Firstly, it turns out that nighttime temperature is far more critical than anyone suspected. “If it’s over 13 or 14 degrees Celsius (55.4 to 57.2 Fahrenheit) at night, the secondary metabolism of the vines is not efficient, and the correlation with quality is noticeably negative,” says Bunner. In fact, a profusion of cool nights in 2014 (despite the blazing hot June) was one of the factors suggesting a stronger year.

Secondly, the issue of hydric stress—the effect either of a lack of water, or too much in a short period—is, according to Bunner, more impactful than some have imagined, and set to increase as weather patterns become more unpredictable. 

Similarly, drier winters that deny adequate water in the soil at the very start of the cycle, before vines have even been de-budded (the kick-off for the growing season), can have a clear impact on quality later down the line, according to Bollinger’s model.
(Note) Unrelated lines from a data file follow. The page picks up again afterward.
Simulation summary

Mo3TcO12 (P1) was studied in r2SCAN+U, where its crystallographic density D_x equals 4.48 g/cm³, its energy above the lowest-energy combination of other phases equals 22 meV atom⁻¹ and its electronic DOS g(E_F) equals 0.11 per eV per atom. Within PBEsol+DMFT at 600 K with J = 0.44 eV, CoSrN (P4₂/mmc, no. 131) (j: 0.44, double counting: following, bands: pbesol, kelvin: 600) is found to have a spectral weight on magnetic ions normalised to the total at the poorer edge of the DMFT energy gap, assigned 0 if there is no gap or a broad band sets it of 0.00 %. Within DFT (r2SCAN), AuLa₂Ge₂ (I4₁/amd, no. 141) is found to have a calculated energy band gap of 0.0 eV. AlMnLaO₄ (P3, no. 143) was studied in r2SCAN+U, where its crystallographic density D_x equals 6.12 g/cm³ and its energy above the lowest-energy combination of other phases equals 44 meV atom⁻¹. BeRbSb (P6₃/mmc, no. 194) was studied in DFT (r2SCAN), where its total magnetic moment per atom equals 0.0 μ_B/atom. Ni2AlZr2N5 (P3m1) was studied in DFT (r2SCAN) (remark: the magnetic order is undecided), where its total magnetic moment per atom equals 0.0 μ_B/atom. Within r2SCAN+U, V₂GaO₅ (P1̄, no. 2) is found to have a compression modulus of 210 GPa. Within a learned potential, on a structure that the potential relaxed and DFT didn't, Hf6MnCo9Si2 (P-3m1) is found to have a mean atomic volume of the structure optimised with a machine-learned potential and not with DFT of 13.66 Å³/atom, an E_f (MLIP energy and geometry, not DFT-relaxed) of -0.521 eV/atom and a MLP-predicted formation energy with respect to competing phases for a structure relaxed by the MLP only, without DFT of 6 meV atom⁻¹.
Simulation summary

crystal	symmetry	method	calculated band gap [eV]
chalcopyrite beryllium silicon nitride	#122	PBEsol+D3(BJ)	3.44
SrMg2SbBi	#156	PBEsol0	1.97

Computed values

When N at the O position (N_O) (site 1 of 2) in Ca5VO6 (C2/m, No. 12) (substituted fraction x = 1/24) is calculated with r²SCAN (remark: not the ground state), the substitution energy E_sub is 3.86 eV.
When MgPb3Sn2Se6 (P3m1, No. 156) is calculated with PET-OMat-S (machine-learned potential), the elastic stiffness coefficient c44 is 35.68 GPa and the Poisson's ratio from the Hill-averaged bulk and shear moduli is 0.293.
When Pd8CuSi2 (001) (Immm, No. 71) (5.7 Å thick) is calculated with r²SCAN, the near-Fermi-level density of states (DOS, window half-width ≈ 0.2 eV) is 0.657 states/eV per atom.
We ran PET-OMat-S (machine-learned potential) on Rh4Ni (C2/m, No. 12) and found that its VRH shear modulus G is 129.5 GPa, its Young's modulus (Voigt–Reuss–Hill average) is 327.6 GPa, its elastic stiffness coefficient c11 is 431.4 GPa, its elastic stiffness coefficient c12 is 147.2 GPa, its elastic stiffness coefficient c13 is 128.5 GPa and its elastic stiffness coefficient c33 is 420.3 GPa.
We ran HSE06 on MgCdSe2 (010) (Cm, No. 8) (4.3 Å thick) and found that its surface energy γ is 0.33 J m-2.
We ran GAM on Ruddlesden-Popper Sr2TiO4 (I4/mmm) and found that its calculated largest spacing between adjacent energy levels near the Fermi level is 1.984 eV and its calculated occupied-unoccupied gap is 1.984 eV. As measured, it has a band gap of 3.52 eV (powder, 295 K, diffuse reflectance).
When Lu at the Sc position (LuSc) in ScNi2Ag (P4/mmm, No. 123) (25% Lu substitution) is calculated with PBEsol (remark: doubtful: differences from other cells or methods may come from unequal k-meshes, smearings or other settings), the near-Fermi-level density of states (DOS, window half-width ≈ 0.4 eV) is 0.391 states/eV per atom.
We ran MACE-MPA-0 (machine-learned potential) on Ba2CuZn (R3m) (remark: without LO-TO splitting) and found that its ω_max(Γ) is 121 cm-1.
When GaAl4P4As (100) (Imm2, No. 44) (7.8 Å thick) is calculated with HSE06, the electron affinity is 4.04 eV.
We ran PET-OMAD-S (machine-learned potential) on vanadium at the W position (5-fold site) in silver pyrotungstate (P-1, No. 2) (substituted fraction x = 1/8) and found that its substitution energy E_sub is 0.10 eV.
We ran HSE06 on Rh at the Fe position (RhFe) in FeAl2 (Fddd, No. 70) (substituted fraction x = 1/16) (remark: doubtful) and found that its calculated occupied-unoccupied gap is 0.000 eV, its net spin magnetisation per cell is 1 μ_B and its maximum site-projected spin moment is 2.404 μ_B.
We ran PBEsol on Mg8Si3GeO16 (Pm) and found that its orientationally averaged effective hole mass (harmonic average) is 2.139 m0 and its formation energy referenced to the Pnma phases of Mg2SiO4 and Mg2GeO4 is 2.308 meV per atom.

Computed values

crystal, symmetry, theory, result, experiment
2H-MoSe₂, -, r2SCAN+rVV10, mass density 6.79 g/cm³; formation energy with respect to competing phases -240 meV/atom; crystal binding energy relative to isolated atoms 4.54 eV/atom, "density = 6.9 g/cm³ (2H), cohesive energy = 4.55 eV per atom (heats of formation)"
InLa₃B, "Pm3̄m, cubic", r2SCAN meta-GGA, mass density 5.89 g/cm³; formation energy with respect to competing phases 196 meV/atom; crystal binding energy relative to isolated atoms 4.35 eV/atom; density of states at the Fermi level 1.05 per eV per atom, -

Computed values

C9Fe3O9Te2 in P-1, #2, at 1.5 GPa by rVV10 (remark: doubtful) -> hole effective mass (harmonic mean over directions) 5.203 m0
Sc2FeZn4Ge2 in I4/mmm by GAM -> volume 17.8 Å3/atom
Mn5Ta in P-62m, #189 by HSE06 hybrid DFT -> D(E) averaged from about 0.2 eV below to about 0.2 eV above E_F 0.272 states/eV per atom, spin polarisation of the electronic states near the Fermi level 46.55 %, maximum spin magnetic moment on a single atom 3.998 μ_B
Ag3Sn in P63/mmc, #194, +1.6% biaxial strain in the (10-10) plane, other dimensions held by DFT (PBEsol) -> calculated electronic band gap 0.00 eV [experiment: unstrained Ag3Sn (Pmmn): band gap = 0 eV (a metal, no gap)]
C8H8N2Se2 in C2/c, at 3 GPa by r²SCAN+D3(BJ) -> volume 9.7 Å3/atom
In6GaSb7 in R3, #146 by DFT (PBEsol) (remark: without LO-TO splitting) -> ω_max(Γ) 197 cm-1
CaCoGe in Pnma, #62, at 6 GPa by HISS -> polycrystalline transverse sound velocity 3.085 km/s, Debye temperature (elastic) 407.1 K
V5MoSi2 in P-4m2, #115 by r2SCAN meta-GGA (remark: doubtful: it includes the strain energy of another functional's geometry) -> formation enthalpy -0.51 eV atom⁻¹
NbGe2 in I4/mmm, #139, +1.5% biaxial strain in the (001) plane, other dimensions held by r²SCAN+D3(BJ)-ATM+SOC -> D(E) averaged from about 0.2 eV below to about 0.2 eV above E_F 0.304 states/eV per atom, mean Fermi speed 7.238 10⁵ m/s, elastic strain energy 8.122 meV per atom, average in-plane stress (tensile positive) 5.224 GPa
Fr2NiH4 in I4/mmm, #139 by r2SCAN meta-GGA -> G_VRH 5.09 GPa, E_VRH 13.53 GPa, C11 16.18 GPa, C12 10.67 GPa, C13 9.87 GPa
Fe4PdAl2 in R-3m, #166, at 2 GPa by DFT (PBEsol) -> lattice parameter a 4.025 Å, cell length c 17.95 Å, density 7.591 g/cm³, ⟨d_NN⟩ 2.425 Å, mean distance between the palladium site and the 8 closest atoms 2.530 Å
NiGaSe2 in Pmn21, #31 by PBEsol+DMFT -> calculated electronic band gap 0.00 eV
Be3N2 in P63/mmc, +3% biaxial strain in the (0001) plane by HSE06 hybrid DFT -> CBM effective mass 0.34 m0
RbZnP in P-6m2, #187 by DFT-LDA -> hole effective mass (harmonic mean over directions) 0.241 m0, G_VRH 29.54 GPa, E_VRH 72.61 GPa, C11 122.9 GPa, C12 37.61 GPa
TiCoNi2 in P4/mmm, -1% biaxial strain in the (001) plane by SevenNet-l3i5 (machine-learned potential) -> elastic strain energy 1.987 meV per atom, average in-plane stress (tensile positive) -2.795 GPa
CoAgInBi in Pmn21, #31, -2.25% uniaxial strain along [100] by DFT (PBEsol) -> calculated electronic band gap 0.00 eV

RuRh3 (Pm-3m, No. 221) was studied in rSCAN, where its theoretical band gap equals 0.0 eV.
Ga4AlSb3As2 (Imm2) was studied in PBEsol (remark: doubtful: the gap is so narrow that the bands may be crossed or inverted), where its theoretical band gap equals 0.1 eV.
Within HISS, Zr6PtZn (Pm-3, No. 200) is found to have a theoretical band gap of 0.0 eV.
GeSi4 (I-4m2, No. 119) (under an applied pressure of 0.5 GPa) was studied in GW (G0W0@r²SCAN), where its theoretical band gap equals 1.1 eV. In the lab, Si0.8Ge0.2 (alloy, amorphous) shows an optical gap of 1.62 eV (film, hydrogenated (a-Si1-xGex:H), glow discharge).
Computed values

Within HSE06 hybrid DFT, Li₂Fe₂Ru₂O₉ (No. 60) is found to have a computed least direct gap of 2.23 eV.

Within r2SCAN meta-GGA, Zr₂W₃B₃ (No. 11) is found to have a volume of 13.1 Å³ per atom.

Ba₄Mo₂ReO₁₂ (No. 166) (transition: Néel) was studied in HSE06 fit to orders, where its Curie-Weiss temperature by the fit to orders in HSE06 equals -464 K.

Within HSE06 hybrid DFT, NaBaTaReO₆ (No. 131) is found to have a largest atomic moment of 1.28 μB, a magnetisation of 0.00 T and a lead of parallel spins over the best other order of -404 meV per magnetic atom.

Al₂SiO₅ (No. 55) was studied in r2SCAN meta-GGA, where its volume equals 9.3 Å³ per atom. In experiments on Al2SiO5 (P-1), the volume is 9.17 Å³/atom (diffraction).

Co₂Fe₆VO₈(PO₄)₃ (No. 5) was studied in r2SCAN+U, where its largest altermagnetic splitting equals 0.41 eV, its mean altermagnetic splitting equals 0.155 eV and its lead of the best altermagnetic order over the best other equals 13.6 meV per magnetic atom.

Within r2SCAN meta-GGA, TiIn₂Sn (No. 51) is found to have a density of 7.20 g/cm³, an energy above competing phases of 30 meV/atom, a cohesive energy of 3.37 eV/atom and a states at Fermi level of 0.38 per eV per atom.

MgB2C6 (P21/c) was studied in r2SCAN, harmonic, where its lowest optical phonon at Γ (negative if imaginary) by r2SCAN equals 79 cm⁻¹, its highest phonon at Γ without the LO shift by r2SCAN equals 1415 cm⁻¹, its lowest phonon among the waves that double the cell (negative if imaginary) by r2SCAN equals 51 cm⁻¹, its most imaginary phonon (negative, or 0 if there is none) by r2SCAN equals 0 cm⁻¹, its top of the phonon spectrum by r2SCAN equals 1471 cm⁻¹ and its mean phonon frequency by r2SCAN equals 780 cm⁻¹.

“The best situation is a little bit of rain each month, but not too much,” says Bunner. “But in 2020 it didn’t rain for two and a half months. It’s the lack of consistent repetition that’s new, and when you combine it with hot temperatures, we have no experience of that. If you’re running a marathon and the temperature suddenly shoots up, you need to drink—and if you can’t, you’ll have high stress on your body in order to finish the race. Our model shows that it’s the same with the vines.”